- Silver price takes offers to refresh multi-day low during three-day downtrend.
- Clear break of six-month-old support line, the key Fibonacci retracement level joins bearish MACD signals to favor XAG/USD sellers.
- 200-DMA, monthly resistance line add to the upside filters.
Silver price (XAG/USD) remains depressed at the lowest levels in four months as sellers poke the $20.00 psychological magnet to refresh the multi-day low during Wednesday’s Asian session.
In doing so, the bright metal extends the previous day’s downside break of a six-month-old ascending support line, as well as the 61.8% Fibonacci retracement level of the metal’s run-up from September 2022 to February 2023. Adding strength to the downside bias are the bearish MACD signals.

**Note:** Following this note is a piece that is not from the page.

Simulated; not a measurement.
{"formula": "Sc4RuRh3", "space_group": "Pmmm", "property": "plasma frequency and Fermi velocity", "method": {"name": "r²SCAN", "program": "The DFT code and BoltzTraP2 26.3.1", "known_error": "In our tests on 28 metals, its plasma frequencies missed the measured ones by 13% in the median and were mostly too high, most of all in the magnets Fe and FeSn, at 1.7 and 2.6 times the measured."}, "notes": ["BoltzTraP2 interpolated the bands from 672 irreducible k-points. The sums over the Fermi surface are at 300 K, without spin–orbit coupling. The plasma frequency is Drude's, unscreened. All electrons are taken to have one mean free path λ, which isn't calculated. Correlations that make electrons heavier are left out."], "values": {"plasma_frequency_eV": 4.75, "rms_fermi_velocity_1e5_m_per_s": 6.72, "resistivity_times_mean_free_path_1e-16_ohm_m2": 16.1, "lowest_plasma_frequency_eV": 4.63, "highest_plasma_frequency_eV": 4.87, "resistivity_times_mean_free_path_along_best_axis_1e-16_ohm_m2": 15.5, "resistivity_times_mean_free_path_along_worst_axis_1e-16_ohm_m2": 17.5}, "structure": {"cell": {"a": 3.209, "b": 4.53, "c": 9.046}, "sites": [["Sc", "1a", 0, 0, 0], ["Sc", "1c", 0, 0, 0.5], ["Sc", "2r", 0, 0.5, 0.246], ["Ru", "1f", 0.5, 0.5, 0], ["Rh", "1h", 0.5, 0.5, 0.5], ["Rh", "2s", 0.5, 0, 0.2519]], "relaxed_in": "r²SCAN", "starting_structure": "a calculated one from the Alexandria database"}, "ground_state": {"method": "r²SCAN", "program": "dft", "energy_above_hull_meV_per_atom": 0, "magnetic_order": "none"}, "notes_on_the_results": {"notes": ["The plasma frequency is 4.87 eV along b, 4.76 along a and 4.63 along c, with a root mean square of 4.75. On their own k-mesh, these sums have 0.32 states per eV and atom at the Fermi level.", "The resistivity times λ is 15.5 × 10⁻¹⁶ Ω m² along b, 15.6 along a and 17.5 along c, with a harmonic mean of 16.1."]}, "run_times": {"this_property": ["r²SCAN single point with band energies (8 atoms, 324 k-points, bands at 112 k-points): 21 s on 4 vCPUs (AMD EPYC).", "r²SCAN single point with band energies, 4 runs (8 atoms, 324 k-points): from 9 s (bands at 320 k-points) to 13 s (bands at 672 k-points) on 16 vCPUs (AMD EPYC), summing to 47 s.", "BoltzTraP2, band interpolation and Boltzmann transport, 3 runs (8 atoms, 9 bands): from 11 s (264 irreducible k-points) to 12 s (672 irreducible k-points) on 4 vCPUs (Intel Xeon), summing to 35 s.", "Together these used 16 vCPU-minutes."]}}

It’s worth noting, however, that the RSI (14) is in the oversold territory and hence multiple supports around $19.80 and $19.60 could restrict short-term XAG/USD declines.
Following that, the 78.6% Fibonacci retracement level surrounding the $19.00 round figure could lure the Silver bears before directing them to the lows marked during the last October and September, respectively near $18.10 and $17.55.
Meanwhile, the 61.8% Fibonacci retracement level, also known as the golden Fibonacci ratio, could restrict short-term XAG/USD recovery at around $20.25 before the support-turned-resistance line from September 2022, close to $20.60 by the press time.
In a case where the Silver price remains firmer past $20.60, the 200-DMA and a one-month-old resistance line, around $21.00 and $21.20, may act as the last defenses of the XAG/USD bears.